Canadian sex worker rights organization Stella, l’amie de Maimie, created The Bad Client and Aggressor List, a reporting tool to reduce violence against sex workers.
Through a collaborative process with Stella, l’amie de Maimie, this research reflects on the use of and potential for digital technologies in service delivery, including analysing the reporting tool. This study analyzes the tool’s current and potential future formats as a means of communication.
Stella, l’amie de Maimie (or Stella) is a sex worker led organisation and registered charity that provides space and support for sex workers in Montréal, Canada.
We help provide the space for sex workers to identify what their boundaries are and help them express their boundaries and put them into place. That's essentially what a lot of what we do is. So that's interesting to promote that as a tool.

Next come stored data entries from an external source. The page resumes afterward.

Relaxed structures: BaPbTi2O6

In BaPbTi2O6, every Ti atom was replaced by Zr or Sn. Each began in the structure of BaPbTi2O6, and the atoms and the lattice relaxed within its symmetry.

BaPbTi2O6 (P4mm), relaxed in r2SCAN (VASP) (doubtful):
{"group": "P4mm", "cell": {"a": 3.953, "c": 8.104}, "sites": [["Ba", "1a", 0, 0, 0.5276], ["O", "1b", 0.5, 0.5, 0.0133], ["O", "1b", 0.5, 0.5, 0.5047], ["O", "2c", 0, 0.5, 0.2575], ["O", "2c", 0, 0.5, 0.7658], ["Pb", "1a", 0, 0, 0.0339], ["Ti", "1b", 0.5, 0.5, 0.2767], ["Ti", "1b", 0.5, 0.5, 0.7873]]}

BaPbZr2O6 (P4mm), unstable to distortion according to a learned potential, relaxed in PBEsol (VASP):
{"group": "P4mm", "cell": {"a": 4.154, "c": 8.399}, "sites": [["Ba", "1a", 0, 0, 0.5385], ["O", "1b", 0.5, 0.5, 0.0188], ["O", "1b", 0.5, 0.5, 0.514], ["O", "2c", 0, 0.5, 0.2548], ["O", "2c", 0, 0.5, 0.755], ["Pb", "1a", 0, 0, 0.0484], ["Zr", "1b", 0.5, 0.5, 0.2728], ["Zr", "1b", 0.5, 0.5, 0.7781]]}

BaPbZr2O6 (P4mm), unstable to distortion according to a learned potential, relaxed in MS2 (VASP):
{"group": "P4mm", "cell": {"a": 4.16, "c": 8.452}, "sites": [["Ba", "1a", 0, 0, 0.5411], ["O", "1b", 0.5, 0.5, 0.0185], ["O", "1b", 0.5, 0.5, 0.5118], ["O", "2c", 0, 0.5, 0.2512], ["O", "2c", 0, 0.5, 0.7546], ["Pb", "1a", 0, 0, 0.0531], ["Zr", "1b", 0.5, 0.5, 0.2732], ["Zr", "1b", 0.5, 0.5, 0.781]]}

BaPbSn2O6 (P4/mmm), unstable to distortion according to a learned potential, relaxed in MS2 (VASP):
{"group": "P4/mmm", "cell": {"a": 4.097, "c": 8.186}, "sites": [["Ba", "1b", 0, 0, 0.5], ["O", "1c", 0.5, 0.5, 0], ["O", "1d", 0.5, 0.5, 0.5], ["O", "4i", 0, 0.5, 0.2463], ["Pb", "1a", 0, 0, 0], ["Sn", "2h", 0.5, 0.5, 0.2469]]}

BaPbSn2O6 (P4/mmm), held on the lattice of BaPbTi2O6, relaxed in r2SCAN (VASP):
{"group": "P4/mmm", "cell": {"a": 3.953, "c": 8.107}, "sites": [["Ba", "1b", 0, 0, 0.5], ["O", "1c", 0.5, 0.5, 0], ["O", "1d", 0.5, 0.5, 0.5], ["O", "4i", 0, 0.5, 0.2473], ["Pb", "1a", 0, 0, 0], ["Sn", "2h", 0.5, 0.5, 0.2478]]}

BaPbSn2O6 (P4/mmm), held on the lattice of BaPbTi2O6, relaxed in PBEsol (VASP):
{"group": "P4/mmm", "cell": {"a": 3.935, "c": 8.011}, "sites": [["Ba", "1b", 0, 0, 0.5], ["O", "1c", 0.5, 0.5, 0], ["O", "1d", 0.5, 0.5, 0.5], ["O", "4i", 0, 0.5, 0.2481], ["Pb", "1a", 0, 0, 0], ["Sn", "2h", 0.5, 0.5, 0.2482]]}

BaPbSn2O6 (P4/mmm), held on the lattice of BaPbTi2O6, relaxed in MS2 (VASP):
{"group": "P4/mmm", "cell": {"a": 3.958, "c": 7.909}, "sites": [["Ba", "1b", 0, 0, 0.5], ["O", "1c", 0.5, 0.5, 0], ["O", "1d", 0.5, 0.5, 0.5], ["O", "4i", 0, 0.5, 0.2463], ["Pb", "1a", 0, 0, 0], ["Sn", "2h", 0.5, 0.5, 0.2475]]}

I think that's actually, there's something really nice about that.
We argue that nuanced and justice-oriented design of digital technologies can be made possible if we start to see technologies not as solutions to complex social problems, but rather as aides that can support the humanity of service delivery and the people who engage in this kind of work.
This can be done by developing multiple multifaceted tools that cater to individuals, while working towards justice for stigmatized service users.
The Bad Client And Aggressor List
The List provides a space for perpetrators to be held accountable, however it does not provide a space for sex workers to seek and implement protections in a context where they themselves are often sought out as criminal.
It also gives an opportunity for the ‘victim’ and the ‘community’ to identify and address their needs in the aftermath of violence.
We argue that instead of seeing The List as a representation of restorative justice in its full form, we see it an example of an alternative approach to justice seeking, based in part in the ideals of restorative justice.
This paper received an honorable mention at the ACM CHI conference 2019.